ABSTRACT

There has been a variety of Third World approaches to international economic governance in the last century or so. This chapter traces three broad approaches. While there are common themes among them, each roughly represents a period during which it was or is ascendant. However, elements of each can be found within the three periods. All three approaches represent traditional Third World concerns on international economic governance. The three approaches traced here are the National Economic Control (NEC) approach, the New International Economic Order (NIEO) approach and finally the Regime Bias approach adopted by scholars of the Third World Approaches to International Law (TWAIL) network. The NEC approach ascendant in the nineteenth century asserts national

economic sovereignty and rejects external economic controls. By asserting national economic control, Third World countries asserted their right to exercise control over foreign investors under their own laws so that foreign investors had no more rights than local investors. Under the NIEO approach, Third World countries proceed from the premise that the market does not always allocate resources towards fulfilling their most important needs such as addressing poverty. Third World countries therefore argue in favour of enacting interventions to address the blind spots and narrow focus of market governance on issues such as efficiency to the exclusion of values such as distributive equity and fairness. Levelling the playing field for Third World countries within the free market model of international economic governance is a crucial goal under this approach. Finally, the Regime Bias approach illustrates how the rules of the international trading regime disempower some of the most vulnerable members of the international economic order inconsistently with its liberal promise of even-handedness.
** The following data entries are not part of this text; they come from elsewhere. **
crystal & space group & measured & method & remark & calculated band gap [eV] \\
\hline
tetragonal intermetallic Ca$_{8}$Y & No. 139 & - & r²SCAN & - & 0.0 \\
orthorhombic Bi$_{2}$SiO$_{5}$ (bismuth metasilicate) & No. 36 & - & HSE & - & 4.0 \\
orthorhombic In$_{2}$Te$_{3}$ (indium(III) telluride) & No. 44 & In2Te3 (sphalerite, high-temperature, F-43m): band gap = 1.0 eV (298 K, approximate) & HSE & - & 0.9 \\
monoclinic silver copper selenide AgCuSe$_{2}$ & No. 12 & - & HSE & - & 0.0 \\
tetragonal gallium aluminum antimonide GaAlSb$_{2}$ & No. 115 & - & GW (G0W0 from HSE06) & - & 1.4 \\
Sr3B2S6 & C2/c & - & HSE & - & 3.3 \\
orthorhombic Ba$_{2}$GeS$_{4}$ & No. 62 & - & HSE & - & 3.4 \\
monoclinic lithium neodymium ruthenium oxide LiNd$_{2}$RuO$_{6}$ & No. 14 & - & HSE & 4f levels left out & 2.6 \\
monoclinic Ba$_{8}$O$_{17}$Sb$_{4}$ & No. 8 & - & GW (G0W0 from r2SCAN) & - & 3.7 \\
orthorhombic Ba$_{3}$OSb$_{2}$ & No. 55 & - & HSE & - & 0.9 \\
monoclinic titanium vanadium oxide Ti$_{2}$VO$_{5}$ & No. 15 & - & r²SCAN & - & 0.3 \\
antiperovskite Mn$_{3}$NSn & - & - & r²SCAN & - & 0.0 \\
berlinite-type gallium phosphate & - & band gap = 7.1 eV & G0W0 with spin-orbit coupling & - & 8.3 \\
trigonal Sb$_{2}$SnTe$_{3}$ & No. 156 & - & HSE & - & 0.0 \\
rhombohedral Mg$_{2}$SeTe & No. 160 & - & HSE & - & 2.6 \\
orthorhombic Li$_{2}$MgS$_{4}$Si & No. 31 & - & PBE0 & - & 5.2 \\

It does so by examining the choices made between alternative meanings ascribed to a particular rule in its application by an administrative agency or at the adjudication stage by a domestic judicial body or an international tribunal. One of its primary strengths is in showing that legal rules are often as capable of being construed favourably or unfavourably towards vulnerable economies. Each of these three approaches is discussed in turn, before some concluding

remarks on the relationships between them are made in the conclusion to the chapter.